• **To do**:
Beginning with the first line of the material, set down each line exactly as written, up to and including the line with "Simulated; not a measurement.".

• **Given material**:
-8.934], [-6.376, 6.371, -8.936], [-2.128, 10.613, -8.947], [-2.124, 2.166, -8.966], [-2.122, 6.369, -8.956], [2.122, 2.11, -8.962], [4.247, 6.372, -7.501], [-4.247, 6.372, -7.501], [0.0, 10.62, -7.501], [0.0, 2.124, -7.501], [0.0, 6.372, -7.501], [4.247, 2.124, -7.501], [-4.247, 4.248, -6.048], [-4.247, 8.496, -6.048], [0.0, 0.0, -6.048], [0.0, 4.248, -6.048], [0.0, 8.496, -6.048], [4.247, 4.248, -6.048], [2.124, 8.496, -4.501], [-6.371, 8.496, -4.501], [6.371, 4.248, -4.501], [-2.124, 4.248, -4.501], [-2.124, 8.496, -4.501], [2.124, 4.248, -4.501], [2.124, 6.372, -2.952], [-6.371, 6.372, -2.952], [-2.124, 10.62, -2.952], [-2.124, 2.124, -2.952], [-2.124, 6.372, -2.952], [2.124, 2.124, -2.952], [4.247, 6.372, -1.5], [-4.247, 6.372, -1.5], [0.0, 10.62, -1.5], [0.0, 2.124, -1.5], [0.0, 6.372, -1.5], [4.247, 2.124, -1.5], [-4.247, 4.248, -0.047], [-4.247, 8.496, -0.047], [0.0, 0.0, -0.047], [0.0, 4.248, -0.047], [0.0, 8.496, -0.047], [4.247, 4.248, -0.047], [2.124, 8.496, 1.5], [-6.371, 8.496, 1.5], [6.371, 4.248, 1.5], [-2.124, 4.248, 1.5], [-2.124, 8.496, 1.5], [2.124, 4.248, 1.5], [2.124, 6.372, 3.048], [-6.371, 6.372, 3.048], [-2.124, 10.62, 3.048], [-2.124, 2.124, 3.048], [-2.124, 6.372, 3.048], [2.124, 2.124, 3.048], [4.247, 6.372, 4.501], [-4.247, 6.372, 4.501], [0.0, 10.62, 4.501], [0.0, 2.124, 4.501], [0.0, 6.372, 4.501], [4.247, 2.124, 4.501], [-4.247, 4.248, 5.954], [-4.247, 8.496, 5.954], [0.0, 0.0, 5.954], [0.0, 4.248, 5.954], [0.0, 8.496, 5.954], [4.247, 4.248, 5.954], [2.124, 8.496, 7.501], [-6.371, 8.496, 7.501], [6.371, 4.248, 7.501], [-2.124, 4.248, 7.501], [-2.124, 8.496, 7.501], [2.124, 4.248, 7.501], [2.083, 6.37, 9.047], [-6.385, 6.38, 9.044], [-2.094, 10.619, 9.066], [-2.141, 2.124, 9.033], [-2.129, 6.378, 9.057], 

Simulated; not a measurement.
{"formula": "Rb3Ca2NpO6", "space_group": "C2/m", "property": "magnetic ground state among collinear orders", "method": {"name": "r²SCAN", "program": "dft", "known_error": "On compounds of Ce, Yb and the actinides in our tests, it told rightly whether a magnet has a net moment or is an antiferromagnet in 29 of 41, and gave moments to 30 of 43 that have no magnetic order."}, "notes": ["The moments are spins alone, and a site's is that within a sphere whose radius is about 0.4 of its atom's shortest bond.", "A label such as O1 counts that element's sites, in the structure's order.", "The values with spin–orbit coupling rest on a further run, with no atom moved and the spins started along c. All the others leave it out. A small change in an actinide's spin doesn't show that the coupling matters little.", "A partly filled 5f shell has several states in r²SCAN, and a calculation can end in one that is up to 0.1 eV per atom above the lowest, with another gap and another ranking of the magnetic orders.", "The moments on neptunium are the spins alone, without the orbital moment, which opposes the spin and is usually as large or larger. The real moments on neptunium, and their order, may be quite different, or they may vanish.", "r²SCAN puts the filled 5f levels of neptunium too high and the empty ones too low, so the real gap may be much wider than r²SCAN's, as it was by 1.5 to 2 eV in our tests of three dioxides.", "With spin–orbit coupling a gap in r²SCAN is usually too narrow, so it needn't be nearer the real one than the gap without."], "caution": "Some of these results are doubtful; see the notes after them.", "structure": {"cell": {"a": 6.08, "b": 10.465, "c": 6.763, "beta": 107.09}, "sites": [["Rb", "2a", 0, 0, 0], ["Rb", "4g", 0, 0.3279, 0], ["Ca", "4h", 0, 0.166, 0.5], ["Np", "2d", 0, 0.5, 0.5], ["O", "4i", 0.2539, 0, 0.6796], ["O", "8j", 0.2124, 0.3488, 0.6775]], "relaxed_in": "r²SCAN", "starting_structure": "a calculated one from the Alexandria database"}, "values": {"magnetic_order": "ferromagnetic", "kind_of_order_is_decided_in_this_method": false, "net_moment_μB_per_formula_unit": 2.0, "magnetisation_T": 0.11, "site_moments_μB": {"Np": 1.85, "O1": -0.03, "O2": -0.04}, "with_spin_orbit": {"sizes_of_spin_moments_μB": {"Np": 1.7}, "net_spin_moment_μB_per_formula_unit": 1.87}, "without_it_on_the_same_k_points": {"sizes_of_spin_moments_μB": {"Np": 1.85}, "net_spin_moment_μB_per_formula_unit": 2.0}, "list_of_orders": [{"order": "parallel spins", "energy_meV_per_magnetic_atom": 0}, {"order": "spins opposed in none of the Np–Np pairs at 6.05 Å and all at 6.76 Å", "energy_meV_per_magnetic_atom": 0.0}, {"order": "spins opposed in half of the Np–Np pairs at 6.05 Å and none at 6.76 Å", "energy_meV_per_magnetic_atom": 0.2}, {"order": "spins opposed in half of the Np–Np pairs at 6.05 Å and all at 6.76 Å", "energy_meV_per_magnetic_atom": 0.2}, {"order": "spins opposed in all of the Np–Np pairs at 6.05 Å and all at 6.76 Å", "energy_meV_per_magnetic_atom": 0.5}]}, "ground_state": {"method": "r²SCAN", "program": "dft", "energy_above_hull_meV_per_atom": 0}, "notes_on_the_results": {"notes": ["By their coarse meshes of k-points, the list's energies can be several meV off.", "The lowest orders that were compared lie within 1 meV per magnetic atom of each other, so in this method the crystal would order only below about 10 K, if at all, unless other pairs of spins couple more strongly.", "The magnetic order is undecided, since the lowest states are too close to rank with confidence. One of them has opposed spins and no net moment, and the values are for another.", "This is the lowest state found from seven collinear starts. The list's distances and energies, per Np, are from rougher runs with fewer k-points, on the structure relaxed from parallel spins. With the full k-points, and relaxed only where that promised a gain, the best other state lies within 0.1 meV per Np of it. In the rougher runs, an opposed order at +0.2 meV per Np has a gap in r²SCAN that is 0.09 eV wider than parallel spins'. The list leaves out further states, from +0.5 up."]}}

• **Response**:
-8.934], [-6.376, 6.371, -8.936], [-2.128, 10.613, -8.947], [-2.124, 2.166, -8.966], [-2.122, 6.369, -8.956], [2.122, 2.11, -8.962], [4.247, 6.372, -7.501], [-4.247, 6.372, -7.501], [0.0, 10.62, -7.501], [0.0, 2.124, -7.501], [0.0, 6.372, -7.501], [4.247, 2.124, -7.501], [-4.247, 4.248, -6.048], [-4.247, 8.496, -6.048], [0.0, 0.0, -6.048], [0.0, 4.248, -6.048], [0.0, 8.496, -6.048], [4.247, 4.248, -6.048], [2.124, 8.496, -4.501], [-6.371, 8.496, -4.501], [6.371, 4.248, -4.501], [-2.124, 4.248, -4.501], [-2.124, 8.496, -4.501], [2.124, 4.248, -4.501], [2.124, 6.372, -2.952], [-6.371, 6.372, -2.952], [-2.124, 10.62, -2.952], [-2.124, 2.124, -2.952], [-2.124, 6.372, -2.952], [2.124, 2.124, -2.952], [4.247, 6.372, -1.5], [-4.247, 6.372, -1.5], [0.0, 10.62, -1.5], [0.0, 2.124, -1.5], [0.0, 6.372, -1.5], [4.247, 2.124, -1.5], [-4.247, 4.248, -0.047], [-4.247, 8.496, -0.047], [0.0, 0.0, -0.047], [0.0, 4.248, -0.047], [0.0, 8.496, -0.047], [4.247, 4.248, -0.047], [2.124, 8.496, 1.5], [-6.371, 8.496, 1.5], [6.371, 4.248, 1.5], [-2.124, 4.248, 1.5], [-2.124, 8.496, 1.5], [2.124, 4.248, 1.5], [2.124, 6.372, 3.048], [-6.371, 6.372, 3.048], [-2.124, 10.62, 3.048], [-2.124, 2.124, 3.048], [-2.124, 6.372, 3.048], [2.124, 2.124, 3.048], [4.247, 6.372, 4.501], [-4.247, 6.372, 4.501], [0.0, 10.62, 4.501], [0.0, 2.124, 4.501], [0.0, 6.372, 4.501], [4.247, 2.124, 4.501], [-4.247, 4.248, 5.954], [-4.247, 8.496, 5.954], [0.0, 0.0, 5.954], [0.0, 4.248, 5.954], [0.0, 8.496, 5.954], [4.247, 4.248, 5.954], [2.124, 8.496, 7.501], [-6.371, 8.496, 7.501], [6.371, 4.248, 7.501], [-2.124, 4.248, 7.501], [-2.124, 8.496, 7.501], [2.124, 4.248, 7.501], [2.083, 6.37, 9.047], [-6.385, 6.38, 9.044], [-2.094, 10.619, 9.066], [-2.141, 2.124, 9.033], [-2.129, 6.378, 9.057], 

Simulated; not a measurement.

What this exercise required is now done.